Again, here is the question which I asked you:
Here Paul used David, who lived under the law, as an example to illustrate the principle that salvation has always been apart from works.
And here is your answer:
Since you agree that salvation has always been APART FROM WORKS then why did you quote the words you did from the second chapter of the epistle of James?
My point is that you neglect the apparent contradiction between these writings.
No, I neglected nothing. It is you who neglected what James said about how a person is saved:
"Of his own will begat he us with the word of truth, that we should be a kind of first fruits of his creatures" (James 1:18).
I have already quoted what the Lord Jesus said before the Cross to the Jews who lived under the law and it is evident that "works" played no part in receiving eternal life:
"Very truly I tell you, whoever hears my word and believes him who sent me has eternal life and will not be judged but has crossed over from death to life" (Jn.5:24).

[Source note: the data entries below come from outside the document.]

Simulation summary

Crystal & Symmetry & Case & Functional & Result & expt. \\
\hline
CuAl2O4 & I41/amd & Si substituting for Al, 1 in 8 & DFT-PBEsol & lattice constant a 5.702 Å; lattice constant c 8.060 Å; mean distance from the doped site to its 6 nearest neighbours 1.809 Å; change in volume per atom -0.615 % & - \\
Mn-Co compound Mn$_{5}$Co$_{2}$ & C2/c, #15 & - & DFT-PBEsol & lattice constant a 10.70 Å; lattice constant b 4.261 Å; lattice constant c 6.241 Å; density 9.191 g/cm³; mean distance to the nearest neighbour 2.367 Å; β of the conventional cell 94.33 ° & - \\
Ba-Sr-Pt compound BaSrPt & F$\bar{4}$3m, #216 & - & DFT-r2SCAN & lattice constant a 7.530 Å & - \\
antiperovskite CCo$_{3}$Mg & Pm$\bar{3}$m, #221 & - & DFT-r2SCAN & lattice constant a 3.754 Å & a = 3.802 Å (powder X-ray diffraction) \\
Co-Pt compound CoPt$_{5}$ & Amm2, #38 & Ni atom occupying a Pt lattice site (site 3 of 5), 1 in 30 & DFT-PBEsol & lattice constant a 4.522 Å; lattice constant b 2.712 Å; lattice constant c 14.09 Å; mean distance from the doped site to its 12 nearest neighbours 2.680 Å; change in volume per atom -0.888 % & - \\
Zr-Co-Ga compound Zr$_{6}$CoGa$_{2}$ & P$\bar{6}$2m, #189 & Ta atom occupying a Zr lattice site (14-fold site), 16.7% Ta & DFT-r2SCAN & lattice constant a 7.726 Å; lattice constant c 3.345 Å; mean distance from the doped site to its 2 nearest neighbours 2.486 Å; change in volume per atom -2.943 % & - \\
Ti-Cu compound Ti$_{3}$Cu$_{4}$ & I4/mmm, #139 & Bi atom occupying a Ti lattice site (10-fold site), 1 in 15 & DFT-r2SCAN & lattice constant a 3.118 Å; lattice constant c 20.12 Å; mean distance from the doped site to its 10 nearest neighbours 2.792 Å; change in volume per atom 1.961 % & - \\
Rh-Ag-In compound Rh$_{5}$AgIn$_{4}$ & P4/mmm, #123 & - & DFT-r2SCAN & lattice constant a 3.199 Å; lattice constant c 15.90 Å; density 11.04 g/cm³; mean distance to the nearest neighbour 2.733 Å; shortest distance between two atoms 2.691 Å & - \\
CaPtAl & Pbcm & - & DFT-r2SCAN & lattice constant a 5.859 Å; lattice constant b 7.519 Å; lattice constant c 5.663 Å; density 6.979 g/cm³; mean distance to the nearest neighbour 2.682 Å; shortest distance between two atoms 2.526 Å & - \\
Ca3Ga2P4 & C2/c & Pb substituting for Ga, 12.5% Pb & DFT-r2SCAN & lattice constant a 12.64 Å; lattice constant b 9.915 Å; lattice constant c 6.582 Å; mean distance from the doped site to its 4 nearest neighbours 2.679 Å; change in volume per atom 2.833 % & - \\
Tb-Pd-In compound Tb$_{2}$Pd$_{2}$In & P4/mbm, #127 & - & DFT-PBEsol & lattice constant a 7.598 Å; lattice constant c 3.693 Å; density 10.05 g/cm³; mean distance to the nearest neighbour 2.833 Å; shortest distance between two atoms 2.772 Å & a = 7.67, c = 3.72 Å (neutron diffraction) \\
ordered Ta$_{0.25}$Nb$_{0.75}$N & Pmm2, #25 & - & DFT-r2SCAN & lattice constant a 2.966 Å; lattice constant b 5.595 Å; lattice constant c 5.136 Å & - \\
lanthanum cobalt boride (La$_{2}$Co$_{5}$B$_{4}$) & Fmmm, #69 & Rh atom occupying a Co lattice site (site 2 of 3), 1 in 15 & DFT-r2SCAN & lattice constant a 5.189 Å; lattice constant b 9.625 Å; lattice constant c 10.67 Å; mean distance from the doped site to its 4 nearest neighbours 2.128 Å; change in volume per atom 1.231 % & - \\
PtCu2 & I41/amd & - & DFT-r2SCAN & lattice constant a 3.709 Å; lattice constant c 22.40 Å; density 13.89 g/cm³; mean distance to the nearest neighbour 2.588 Å; shortest distance between two atoms 2.581 Å & - \\
lead tin sulfide (Pb$_{3}$SnS$_{4}$) & C2/m, #12 & - & DFT-r2SCAN & lattice constant a 13.92 Å; lattice constant b 4.197 Å; lattice constant c 7.273 Å; density 6.896 g/cm³; mean distance to the nearest neighbour 2.941 Å; β of the conventional cell 100.0 ° & - \\
Mg$_{2}$S$_{2}$SeZn & Cmc2$_{1}$, #36 & Ga atom occupying a Zn lattice site, 1 in 8 & DFT-HSE06 & lattice constant a 12.08 Å; lattice constant b 7.009 Å; lattice constant c 6.548 Å; mean distance from the doped site to its 4 nearest neighbours 2.548 Å; change in volume per atom 0.879 % & - \\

First-principles data

Crystal, Space group, System, lab value, Functional, Remark, Result
potassium lithium sulfide KLiS2, "P6_3/mmc, #194", -, -, GW (G₀W₀@PBEsol), -, calculated lowest direct bandgap 3.390 eV
FeOCl-type TiNBr, -, -3% uniaxial strain along [001], -, vdW-DF-C09, -, calculated E_g 0.51 eV
lithium strontium nitride LiSrN, "P4_2/mmc, #131", -, -, GGA-PBE, -, calculated E_g 0.27 eV
magnesium cadmium zinc sulfide MgCdZn2S4, "P3m1, #156", -, -, PBEsol+D3(BJ), -, reciprocal of the direction-averaged inverse hole effective mass 0.502 m_e
Pb3Ge3WO12, R3, -, -, GGA-PBEsol, -, cell length a 11.42 Å; lattice parameter c 8.642 Å; density 6.204 g/cm³; mean distance to the closest neighbouring atom 1.862 Å
SiWO5, "Pm, #6", -, -, GGA-PBE, doubtful, reciprocal of the direction-averaged inverse hole effective mass 3.415 m_e
L12 PdCu3, Pm-3m, -, volume 12.56 Å³/atom (diffraction), PET-OMAD-S (machine-learned potential), -, V/N 12.2 Å³ per atom
hafnium zirconium oxide HfZr3O8, "R-3m, #166", -, -, MACE-MPA-0 (machine-learned potential), -, arithmetic mean of the Voigt and Reuss shear moduli 86.88 GPa; VRH Young's modulus 232.0 GPa; elastic stiffness constant C11 347.7 GPa; elastic stiffness constant C12 148.5 GPa; elastic stiffness constant C13 206.6 GPa; elastic stiffness constant C33 292.6 GPa
Sn4Ge3C, "P-43m, #215", -, -, LDA, -, formation energy from the elements 0.37 eV per atom
molybdenum nickel silicide MoNiSi, "F-43m, #216", on the lattice of NbNiSi, -, GGA-PBEsol, -, elastic stiffness constant C12 139.9 GPa; elastic stiffness constant C44 47.14 GPa; largest atomic spin magnetic moment 0.823 μ_B; ν (Hill average) 0.380; isotropic aggregate V_P 5.702 km/s; polycrystalline transverse sound velocity 2.512 km/s
tantalum oxide Ta2O5, "Pmm2, #25", -, -, GGA-PBEsol, -, reciprocal of the direction-averaged inverse hole effective mass 1.839 m_e
Sb2STe2, -, "sheet, +0.75% biaxial strain in its plane", -, PBE+D3, -, E_strain 0.908 meV/atom; mean in-plane stress (σ_xx + σ_yy)/2 (negative in compression) 0.637 N/m
hafnium zirconium sulfide HfZrS4, "C2/m, #12", "+1% biaxial strain in the (100) plane, other dimensions held", -, PBE+D3(BJ), -, reciprocal of the direction-averaged inverse hole effective mass 0.671 m_e; E_strain 2.083 meV/atom; average in-plane stress (tensile positive) 1.625 GPa
ZrSn2S6, -, "sheet, -0.5% biaxial strain in its plane", -, GGA-PBEsol, -, EA 5.76 eV
half-Heusler BiNiLu, -, -, -, PET-OMat-S+D3(BJ) (machine-learned potential), -, arithmetic mean of the Voigt and Reuss shear moduli 61.52 GPa; VRH Young's modulus 150.6 GPa; elastic stiffness constant C11 187.1 GPa; elastic stiffness constant C12 43.00 GPa; elastic stiffness constant C44 55.37 GPa; ν (Hill average) 0.224
alpha-MoHg2O4, -, +1.6% uniaxial strain along [001], -, r2SCAN+rVV10, -, cell length a 8.695 Å; lattice constant b 11.51 Å; lattice parameter c 4.974 Å; density 8.240 g/cm³; mean distance to the closest neighbouring atom 1.913 Å; distance from oxygen to the closest atom in its first coordination shell 1.748 Å
spinel Cr3O4, "Fd-3m, #227", at 8 GPa, -, GGA-PBEsol, -, calculated E_g 0.00 eV
Fe-Pt-Pd compound Fe3PtPd4, "P4/mmm, #123", -, -, MACE-MPA-0 (machine-learned potential), -, arithmetic mean of the Voigt and Reuss shear moduli 74.27 GPa; VRH Young's modulus 196.0 GPa; elastic stiffness constant C11 297.4 GPa; elastic stiffness constant C12 94.17 GPa; elastic stiffness constant C13 149.8 GPa; elastic stiffness constant C33 248.3 GPa
magnesium copper oxide Mg2Cu3O5, "R3m, #160", -, -, MACE-MPA-0 (machine-learned potential), -, formation energy from the elements -1.41 eV per atom
SnGeSi5C5, Cm, -, -, GGA-PBEsol, -, mean density of states in a window of roughly ±0.4 eV centred on E_F 0.153 states/eV per atom
lithium iron nickel oxide Li2FeNi3O8, "R-3m, #166", +1.5% uniaxial strain along [0001], -, PET-OMat-S (machine-learned potential), -, E_strain 1.183 meV/atom; longitudinal stress in uniaxial tension (+) or compression (−) 2.608 GPa
Sr2TeCl2, "Ibam, #72", -, -, HSE06@PBE, -, calculated lowest direct bandgap 3.363 eV
WMoSe3Te, P3m1, -2.25% uniaxial strain along [1-100], -, LDA, -, E_strain 6.350 meV/atom; longitudinal stress in uniaxial tension (+) or compression (−) -4.332 GPa
zirconium tin sulfide ZrSnS4, -, "ultrathin sheet, +2% uniaxial strain in its plane, at right angles to a shortest lattice vector, other dimensions held", -, LDA, -, E_strain 2.479 meV/atom; uniaxial stress (tension positive) 1.140 N/m
La-In compound LaIn6, "P4/nbm, #125", -1.5% uniaxial strain along [100], -, GGA-PBEsol, -, mean density of states in a window of roughly ±0.4 eV centred on E_F 0.274 states/eV per atom; longitudinal stress in uniaxial tension (+) or compression (−) -1.435 GPa
MgZnO2, P3m1, -2% biaxial strain in the (10-10) plane, "MgZnO2 (alloy, P63mc): band gap 4.5 eV (film)", HSE06@PBE, -, calculated E_g 3.47 eV
hexagonal-diamond Ge, -, +3% uniaxial strain along [11-20], "unstrained Ge (Fd-3m): volume 22.63 Å³/atom (298 K, diffraction)", GGA-PBE, -, V/N 24.3 Å³ per atom
GaInSSe, "P3m1, #156", +1.2% biaxial strain in the (0001) plane, -, PBE+D3(BJ), -, calculated lowest direct bandgap 0.306 eV
sodium bismuth ruthenium oxide NaBiRu2O6, "P4/mmm, #123", -, -, MACE-MPA-0 (machine-learned potential), -, V/N 12.4 Å³ per atom
Zr2N2ClBr, Pmm2, -, -, optB88-vdW, doubtful, average electron effective mass 0.50 m_e
Mn2CO, "R-3m, #166", -, -, PET-OMat-S (machine-learned potential), -, lowest zone-center optical phonon frequency (negative if imaginary) 168.3 cm-1
GeHfO4, "Cmmm, #65", -, -, GGA-PBE, -, average electron effective mass 0.32 m_e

I did address the second chapter of James when I said the following:
The verses you quoted are in regard to what one man may know about another man's faith:
"Yea, a man may say, Thou hast faith, and I have works: shew me thy faith without thy works, and I will shew thee my faith by my works" (James 2:18).
Sir Robert Anderson, the father of systemized Mid Acts dispensationalism, has the following to say about the meaning of the second chapter of James:
"Paul's Epistle (Romans) unfolds the mind and purposes of God, revealing His righteousness and wrath. The Epistle of James addresses men upon their own ground. The one deals with justification as between the sinner and God, the other as between man and man. In the one, therefore, the word is, 'To him that worketh not, but believeth'. In the other it is, 'What is the profit if a man say he hath faith, and have not works?' Not 'If a man have faith', but 'If a man say he hath faith' proving that, in the case supposed, the individual is not dealing with God, but arguing the matter with his brethren. God, who searches the heart, does not need to judge by works, which are but the outward manifestation of faith within; but man can judge only by appearances...He (Abraham) was justified by faith when judged by God, for God knows the heart. He was justified by works when judged by his fellow men, for man can only read the life" [emphasis added] (Anderson, The Gospel and Its Ministry, [Kregel Publications, 1978], pp.160-161).
With that in mind we can understand the following verse is saying that Abraham was justified before the Lord by his "faith" and he was justified before man by his "works":
"Ye see then how that by works a man is justified, and not by faith only" (Jamess.2:24).
I do not expect you to understand any of this. You sre so confused that you say that you agree with me that "salvation has always been
apart from works" and then you turn around and quote verses which you think teaches that Abraham could not be saved unless he did works.
So now tell me what you do actually believe. Do you believe or do you not believe that salvation has always been apart from works?